The reshaped Mac experience

Yesterday, a short Twitter thread by the excellent Jeff Johnson caught my eye. Since he often deletes past tweets, I’ll quote the relevant ones here (emphasis mine):

The selling point of the Macintosh was never the hardware, it was the user interface. So if the selling point now is the hardware, that’s a damning indictment of the current user interface.

I cannot emphasize enough how everyone seems to have lowered their standards with regard to the user interface. The “Overton window” has moved. The Overton window now has rounded rects.

We’ve gone from “insanely great” and “It just works” to “Catalyst is good enough for most people.”

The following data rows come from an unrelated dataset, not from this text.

Compound; Space group; Case; Method; Remark; Result; expt.
rock-salt KF; -; -; SevenNet-l3i5 (machine-learned potential); -; average volume per atom 19.9 Å^3/atom; volume 19.11 Å³/atom (diffraction)
RhAl3; Pm-3m; neutral Rh vacancy, 32-atom cell, Rh-rich; DFT-PBEsol; -; E_form 2.56 eV; -
Zn4Se2TeS; I-42m; (100) surface, t_film = 5.7 Å; DFT-r2SCAN; -; surface energy per unit area 0.39 J/m²; -
SrCaO2; P-6m2; (11-20) surface, t_film = 5.1 Å; rigid-ion Morse (force field); -; surface energy per unit area 1.18 J/m²; -
Pb4SnSeTe3S; Imm2; -; PET-MAD-S 1.6 (machine-learned potential); doubtful: the cell and its end members may not have kept one structure; mixing enthalpy with respect to Imm2 Pb4SnSeTe4 and Imm2 Pb4SnSeS4 21.14 meV atom⁻¹; -
Pb4SnSe4Te; R3m; (11-20) surface, t_film = 6.5 Å; DFT-PBEsol; -; E_vac − E_CBM 4.07 eV; -
Pb5S4Se; C2/m; neutral antisite S on the Pb sublattice (next to 4 S and 2 Se), 30-atom supercell, referenced to the pure elements; PET-OMat-S (machine-learned potential); -; E_form 2.42 eV; -
Ag3Li2Cd; P-3m1; -; DFT-PBEsol; -; "product of resistivity and electron mean free path in the ab plane 10.49 10⁻¹⁶ Ω m²; ρ0 × λ (∥ c) 10.32 10⁻¹⁶ Ω m²"; -
Mg2Zn3O5; Imm2; N atom occupying an O lattice site (site 3 of 3), with 20% nitrogen; DFT-r2SCAN; -; "a-axis lattice constant 3.191 Å; unit-cell edge length b 15.92 Å; lattice parameter c 4.730 Å; mean dopant–neighbour distance over the 4 closest atoms 2.021 Å; lattice volume change on a per-atom basis 1.568 %"; -
rock-salt CaSe; -; (110) surface, t_film = 6.2 Å; DFT-r2SCAN; -; computed minimum direct band gap 1.594 eV; bulk CaSe (Fm-3m): smallest direct gap 4.9 eV
face-centered cubic Ag; -; (111) surface, t_film = 4.8 Å; DFT-PBE; -; surface energy per unit area 0.73 J/m²; Ag (Fm-3m): mean surface energy 1.12 J/m² (polycrystal)
LiZnN; -; (110) film, about 10 Å thick; DFT-PBE; -; "a-axis lattice constant 3.483 Å; unit-cell edge length b 4.926 Å; average nearest-neighbor distance 2.069 Å; thickness between the outermost atoms 9.466 Å"; -
WVSe4; -; sheet; DFT-PBE; -; largest atomic spin magnetic moment 0.325 μ_B; -
TaNbN2; -; film with its surfaces parallel to the (10-10) planes, approximately 10 Å thick; DFT-PBEsol; -; electronic density of states near the Fermi level (within about 0.2 eV) 0.408 states/eV per atom; -
Fe3Co2Ni7; P2/m; -; DFT-r2SCAN; -; "ρ 8.862 g cm⁻³; average nearest-neighbor distance 2.467 Å; a-axis lattice constant 4.986 Å; unit-cell edge length b 3.496 Å; lattice parameter c 7.847 Å; conventional-cell β 107.5 °"; -
Ta2Nb3N5; Amm2; (010) surface, t_film = 7.4 Å; DFT-PBE; -; "average nearest-neighbor distance 2.144 Å; extent of the slab's atomic coordinates along the surface normal 5.716 Å; closest atom–atom distance 2.050 Å"; -
CuPt-ordered GaAlAs2; R3m; -; DFT-HSE06; -; computed band gap 1.70 eV; -
CoTiO3; R-3; -; rigid-ion Morse (force field); -; average volume per atom 10.6 Å^3/atom; volume 10.27 Å³/atom (diffraction)
SnSSe; -; Cl atom occupying a S lattice site in a sheet, with 25% chlorine; PBE+D3; doubtful: the k-mesh, or the interpolation on it, may be too coarse; electron work function 5.22 eV; -
paraelectric LiNbO3; R-3c; -; DFT-PBEsol; -; formation energy per atom -2.65 eV/atom; LiNbO3 (R3c): formation enthalpy -1338 kJ/mol
W3Mo2; C2/m; -; DFT-PBEsol; -; electronic density of states near the Fermi level (within about 0.2 eV) 0.496 states/eV per atom; -
B2 RuSi; -; (110) surface, t_film = 6.2 Å; DFT-PBE; -; computed band gap 0.00 eV; bulk RuSi (P213): band gap 0.31 eV (activated resistivity)
TaNb3P4; C2; -; DFT-PBE; -; "ρ 7.586 g cm⁻³; average nearest-neighbor distance 2.538 Å; a-axis lattice constant 4.730 Å; unit-cell edge length b 11.41 Å; lattice parameter c 4.732 Å; conventional-cell β 90.11 °"; -
FePO3; R3m; -; DFT-PBEsol; -; "a-axis lattice constant 5.454 Å; lattice parameter c 7.373 Å"; -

First-principles data

Q: What does a mean-field microkinetic model on optB88-vdW//rev-vdW-DF2 (worse than guessing on published processes) give for thermal ALD of Ru on Ru(0001) from Ru(tmm)(CO)3, then (CH3)2NNH2 (doses: 10 Pa for 2 s then 100 Pa for 10 s, with 5 s purges, tmm: trimethylenemethane) (remark: this model missed its lab check; the model has no sink for the precursor's carbon, so any that stays limits growth; self-limited growth, with solid C favoured)?
A: The net number of Ru atoms deposited per unit area per cycle at 300 °C is 1.7 atoms/nm².

Q: What does r2SCAN+rVV10 on r2SCAN geometries give for one impact of a neutral 50 eV Ar atom on fluorinated m-HfO₂(1̄11) (18.3 F/nm²) (incident along the normal, aimed at a point 0.1 Å from the middle of the widest gap between the top atoms, on a line that passes 1.73 Å from F 1.0 Å above the top and 1.85 Å from F 0.3 Å above the top, slab at 0 K, at the moment of the greatest force on the projectile) (remark: not checked against measurements; one trajectory, not a mean)?
A: The E_pot relative to the resting slab plus the isolated projectile is 36.06 eV.

Task: estimate the HSE06 on r2SCAN geometries result for a Ga atom (bonded to 4 O; 3.83 Å from the defect) at an O vacancy holding one H (charge +1; as H on metal; the missing O was bonded to 3 Ga; nearest metals Ga at 2.0 Å, Ga at 2.2 Å, Ga at 2.7 Å, Ga at 3.0 Å and Ga at 3.3 Å) in In-Ga-O in the amorphous phase (In:Ga at. ratio 1:5) (remark: such values missed their lab check; a learned potential made the glass; includes a lasting rearrangement of the glass).
Answer: nuclear quadrupole coupling constant C_Q of ⁷¹Ga -19.9 MHz

Task: estimate the r2SCAN+rVV10//rev-vdW-DF2 result for the reaction Mo(CH3C(CH2)(CH3)N)((CH3)3CN)* → Mo((CH3)3CN)* + CH3C(CH2)(CH3)N* on Si-terminated hexagonal MoSi2(10-11) (remark: this method puts whole depositions too far uphill).
Answer: surface reaction energy ΔE, each adsorbate in its own cell -0.09 eV

Q: What does DFT (r2SCAN) give for a Si dangling bond (backed by two O and one Si) with added OH near the interface of SiO2 on Si0.75Ge0.25(110) strained to Si (1.4 Å into the a-SiO₂ from interface 1) (remark: one site in one model; this method missed its lab check)?
A: The r(O-H) at charge 0 is 0.967 angstrom, the harmonic O-H stretch wavenumber, charge state 0 is 3721 cm^-1, the fundamental O-H stretch frequency (anharmonic), charge state 0 is 3535 cm^-1, the harmonic O-D stretch wavenumber at charge state 0 is 2709 cm^-1 and the O-D local vibrational mode (LVM) frequency with anharmonic correction, charge state 0 is 2610 cm^-1.

Task: estimate the LAK on r2SCAN geometries result for a Zn atom (bonded to 4 O; 3.96 Å from the defect) at interstitial H (charge -1; as a hydroxyl; nearest metals Zn at 2.5 Å, Zn at 2.7 Å, Zn at 2.8 Å, Ga at 2.9 Å and Ga at 3.0 Å) in Ga-Zn-O in the amorphous phase (Ga:Zn at. ratio 1:2) (remark: such values missed their lab check; a learned potential made the glass; it may ionize in a larger cell; metals trap two of the electrons, and in HSE06 such forms are almost never as stable as charge +1).
Answer: zinc-67 quadrupolar coupling C_Q 19.2 MHz

Task: estimate the hybrid DFT (HSE06) result for Au on Zn's site in wurtzite ZnO (space group P63mc) (charge 0, spin 1/2, about Cs symmetry, nucleus: O with 3 Zn at 1.92 Å, 2.53 Å from the atom with the most spin).
Answer: p contribution to the site's PAW-sphere spin magnetisation 0.018 electrons

Q: What does DFT (r2SCAN) give for the Ia-3 phase of In₂O₃ in which lanthanum substitutes for 6.25% of the indium atoms (1.9×10²¹ dopants per cm³) (periodic array of neutral dopants, site beside 6 O, at the undoped r2SCAN lattice, site symmetry 2) (remark: not checked against measurements; another form is close in energy, and other methods may prefer it)?
A: The linear lattice strain per unit dopant concentration is 4.05 Å³ and the calculated ΔEg from dopant-induced strain only is -0.131 eV.

Q: What does r2SCAN+rVV10 give for a cluster of 3 Pd atoms on Si(111) with each top Si atom bonded to one CH₃ (most stable configuration found, no reaction with the surface) (remark: this method missed its lab check; may include a change of the surface itself; an atom lies within the surface; includes the cost of raising sunken adatoms to the surface; rests on an intact structure that is metastable against reacting with the surface)?
A: The binding energy per atom relative to isolated adatoms (positive = bound) is -1.56 eV.

Q: What does r2SCAN+rVV10 give for the reaction O-[C8H11O2Si]* + HfCp(NMe2)3 → O-Hf(C5H5)(NMe2)2* + [C8H11O2Si]NMe2 (HfCp(NMe2)3 = (cyclopentadienyl)tris(dimethylamido)hafnium) at a full inhibitor layer of trimethoxy(phenyl)silane (bound by SiPh(OMe)3 + H* → SiC8H11O2* + CH4O; 2.1 per nm²), less one molecule per cell, on a-SiO₂ with a surface OH coverage of 4.1 per nm² (cell footprint 1.45 nm²) (remark: not checked against measurements; one patch of a glass that a learned potential made; the reference layer relaxed to a lower form; the slab has a lower form)?
A: The E(adsorbed products) − E(separated reactants) is -0.03 eV and the ΔE_rxn (separated reactants → separated products) is 0.05 eV.

Q: What does PBEsol (partly with r2SCAN force constants) + T-matrix and Boltzmann transport give for an Y_{Si} center in 4H-SiC (4H, Si(k) site, q = -1, defect concentration 1×10²⁰ cm⁻³, T = 300 K, RTA, free-carrier scattering neglected) (remark: the same calculation in r2SCAN missed its lab check on dopants that give free carriers; the defect's scattering is probably a little low; from a small supercell, whose images affect the defect strongly)?
A: The 50% accumulation frequency of the lattice thermal conductivity is 2.6 THz and the phonon mean free path at 50% cumulative thermal conductivity is 560 nm.

Task: estimate the hybrid DFT (HSE06) result for KAu₄Sn₂ (space group I4̄c2) (after r2SCAN structural relaxation).
Answer: specific Sharvin conductance, (001) plane 0.479 ×10¹⁵ S/m², specific Sharvin conductance, (100) plane 0.350 ×10¹⁵ S/m², specific Sharvin conductance, (110) plane 0.352 ×10¹⁵ S/m², specific Sharvin conductance, (101) plane 0.445 ×10¹⁵ S/m² and specific Sharvin conductance, (111) plane 0.424 ×10¹⁵ S/m²

Q: What does ωB97M-V//ωB97X-D3(BJ) give for gaseous W(C6H6)2 (name: bis(benzene)tungsten)?
A: The energy change of the cation on relaxation from the neutral geometry is 0.00 eV.

Q: What does CCSD(T)//PBE0-D3(BJ) give for the gas-phase reaction Ag(nacnac) → Ag + nacnac (nacnac: N,N'-dimethyl-2,4-pentanediiminato) (remark: not checked against measurements)?
A: The bond dissociation enthalpy at 298 K is 222.1 kJ/mol.

Q: What does ωB97X-D3(BJ) give for gaseous BMe3(OH2) (name: aquatrimethylboron)?
A: The B–C distance (center to ligand) is 1.604 angstrom, the distance between the boron and oxygen atoms is 1.926 angstrom, the smallest C–B–C bond angle is 117 deg, the largest ∠C–B–C is 118 deg, the smallest C–B–O valence angle is 99 deg and the largest C–B–O bond angle is 100 deg.

Q: What does harmonic transition-state theory on optB88-vdW//rev-vdW-DF2 give for CH₃NH(ads) → CH₂NH(ads) + H(ads) on Si-terminated PtSi(011) (axes b < a < c) (remark: the same calculation in rev-vdW-DF2 missed its lab check on barriers)?
A: The log10(k1/s⁻¹), forward step, T = 200 °C is 3.3, the log10(k1/s⁻¹), forward step, T = 300 °C is 4.8, the log10(k1/s⁻¹), forward step, T = 400 °C is 5.8 and the 300 °C reverse rate constant per site at unit coverages, log10(k/s⁻¹) is 5.8.

Q: What does r2SCAN+rVV10 give for ClF3 adsorbed on AlN(0001), with NH2 on three in four of the top Al atoms and NH3 on the rest (coverage 1.00 per nm², intact) (remark: not checked against measurements; the slab has an unscreened polarization field; at best metastable, as a reacted form is lower in r2SCAN+rVV10)?
A: The energy of adsorption, negative when adsorption is favorable is -0.98 eV.

Task: estimate the DD-PBE0 result for a substitutional chlorine impurity (Cl_O) in amorphous In-Ga-Zn-O of composition In:Ga:Zn = 4:2:3 (mean over sites, EF = E_CBM, vs. ½Cl₂ and ½O₂) (remark: a learned potential made the glass; not checked against measurements; some of its traps are shallow in r2SCAN, and may ionise in a larger cell).
Answer: ΔEf (charge -1) 3.24 eV

Task: estimate the DFT (r2SCAN) result for Pt2Al3 (space group P-3m1) (remark: not checked against measurements).
Answer: Schottky defect formation energy per formula unit, non-interacting defects 8.42 eV, energy to form two complementary antisites, unbound and far apart 4.57 eV, EFP(Pt) for a non-interacting vacancy and interstitial 3.12 eV and EFP(Al) for a non-interacting vacancy and interstitial 3.19 eV

Q: What does HSE06 on r2SCAN geometries give for a Zn atom (bonded to 4 O; 2.19 Å from the defect) at an O vacancy holding two H (charge +2; as one H on metal and a hydroxyl; the missing O was bonded to 2 In and 2 Zn; nearest metals In at 2.0 Å, In at 2.2 Å, Zn at 2.2 Å, Zn at 2.3 Å and Ga at 3.4 Å) in amorphous InGaZnO4 of low density (5.24 g/cm³) (remark: such values missed their lab check; a learned potential made the glass)?
A: The zinc-67 quadrupolar coupling C_Q is 36.2 MHz.

Task: estimate the ωB97X-D3(BJ) result for an intermediate in the gas-phase ligand metathesis TaBr₅ + AlH₃ → TaHBr₄ + AlH₂Br (singlet state, after bond formation but before bond cleavage).
Answer: tantalum–bromine distance for the bond that the reaction cleaves 2.69 angstrom, MBO of the Ta–Br bond that breaks in the reaction 0.57, aluminum–hydrogen distance for the bond that the reaction cleaves 1.70 angstrom, MBO of the Al–H bond that breaks in the reaction 0.39, Ta-H internuclear distance for the bond formed in going from reactants to products 1.88 angstrom and Mayer bond order of the Ta–H bond formed in the reaction 0.50

Task: estimate the DFT (PBEsol) result for a Naᵢ center in zinc blende BP (defect charge of +1).
Answer: Na-B bond length (4 nearest B atoms) 2.08 angstrom, Na–B bond-stretching force constant (4 nearest B neighbours) 7.9 eV/Å², Na-P bond length (6 nearest P atoms) 2.37 angstrom and Na–P bond-stretching force constant (6 nearest P neighbours) 6.7 eV/Å²

Task: estimate the TASK on r2SCAN geometries result for 3C-SiC:Sn (F-43m, 1.56% of C sites, [Sn] = 7.6×10²⁰ cm⁻³) (neutral dopants in a periodic supercell, undoped r2SCAN lattice parameters, without SOC) (remark: not checked against measurements).
Answer: calculated mean energy of the second-lowest impurity band in the gap (above the valence band edge) 1.07 eV, calculated bottom of the second-lowest impurity band in the gap (above the valence band edge) 0.90 eV, calculated top of the second-lowest impurity band in the gap (above the valence band edge) 1.25 eV, filling of the second-lowest impurity band in the gap 100 %, share on Sn of the second-lowest impurity band in the gap 32 % and share on Sn's neighbors of the second-lowest impurity band in the gap 19 %

Task: estimate the scalar-relativistic Hartree-Fock result for an isolated pair of neutral Sc and Ba atoms (lowest electronic state found, relative to the separate atoms) (remark: not checked against measurements).
Answer: interaction energy at a separation of 0.6 Å 1079.9 eV, interaction energy at a separation of 0.7 Å 649.0 eV, interaction energy at a separation of 0.8 Å 419.3 eV, interaction energy at a separation of 0.9 Å 284.3 eV, interaction energy at a separation of 1 Å 194.5 eV and interaction energy at a separation of 1.1 Å 132.0 eV

Q: What does ωB97M-V//ωB97X-D3(BJ) give for the gas-phase dissociation HfMeF → HfF + CH3 (remark: not checked against measurements; the spin-orbit correction may lower a closed shell slightly too much)?
A: The D_0 is 2.91 eV.

Q: What does optB88-vdW//rev-vdW-DF2 give for the decomposition of surface-bound CHCHCHCHCCHO to surface-bound CCHCHCHCCHO and hydrogen adatom on Ir(211) (remark: not checked against measurements)?
A: The surface reaction energy ΔE, each adsorbate in its own cell is 0.21 eV.

Q: What does rev-vdW-DF2 on r2SCAN+rVV10 geometries give for one H2O molecule in amorphous SiOCN with 11% H (modelled as Si40O40N18C10H14) (at one cell's lowest site, centred 1.89 Å from the nearest atom of the undisturbed glass, closest contact O to H 1.82 Å) (remark: not checked against measurements; the glass is a bond-switching model; for the intact gas, which may also react with the glass)?
A: The insertion energy (from the gas phase, negative when bound) is -0.60 eV.

Q: What does r2SCAN+rVV10 give for Zn-W co-doped wurtzite GaN with 25% Zn and 8.33% W on the cation sites (cell and ions relaxed to zero stress, single Ga₃₂Zn₁₂W₄N₄₈ SQS cell) (remark: not checked against measurements; the gap is narrow, which makes responses unsure)?
A: The k_t² is 1.5 %.

Q: What does DFT (r2SCAN) give for an In atom (bonded to 5 O at 2.11 to 2.22 Å) in amorphous InGaZnO_x (In/Ga/Zn molar ratio 5/1/3) (no defects, quench #1) (remark: such values missed their lab check, which had only other elements; a learned potential made the glass)?
A: The ¹¹⁵In quadrupolar coupling constant C_Q is 180 MHz and the asymmetry ηQ of the quadrupole coupling tensor is 0.18.

Task: estimate the DFT (r2SCAN) result for B-substituted wurtzite AlN (16.7% cation-site substitution) ((0001) film, +3% epitaxial strain, one Al₄₀B₈N₄₈ SQS supercell) (remark: the same calculation in r2SCAN+rVV10 missed its lab check).
Answer: ε∞ perpendicular to c 4.44 and ε∞,∥ 4.50

Task: estimate the RPBE//rev-vdW-DF2 result for the reaction Mo(PhEt)2* → Mo(cyclo[C(CHCH3)CHCHCHCHCH])(PhEt)* + H* on Mo(321) (PhEt: ethylbenzene).
Answer: activation energy from the adsorbed reactant 0.77 eV and apparent activation energy relative to the gas-phase reactant -2.12 eV

Task: estimate the ωB97M(2)//PBE0-D3(BJ) result for the gas-phase reaction [CoBr2]2 → 2 CoBr2 (remark: not checked against measurements; a ground state's spin is unsure).
Answer: dissociation enthalpy (T = 298 K) 123.9 kJ/mol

That’s fucking BS, and I won’t tolerate it.

Windows is “good enough for most people”. That’s why Windows has a 90% market share. Why should we aspire to that level, shouldn’t we have much higher aspirations? Mac is a niche. “Most people” are not even using Macs, so the majority is not even relevant. Mac is a premium brand.

The way I see it, the Mac now is merely milking the brand reputation and loyalty it previously built. That Jobs previously built. But neither Cook nor the current Mac deserves that reputation or loyalty.

Steve Jobs wasn’t an engineer. Not a hardware engineer, not a software engineer. At Apple, his role was as “proxy” for the users.

Apple no longer has a proxy for the users. Tim Cook is a proxy for the shareholders, nothing more.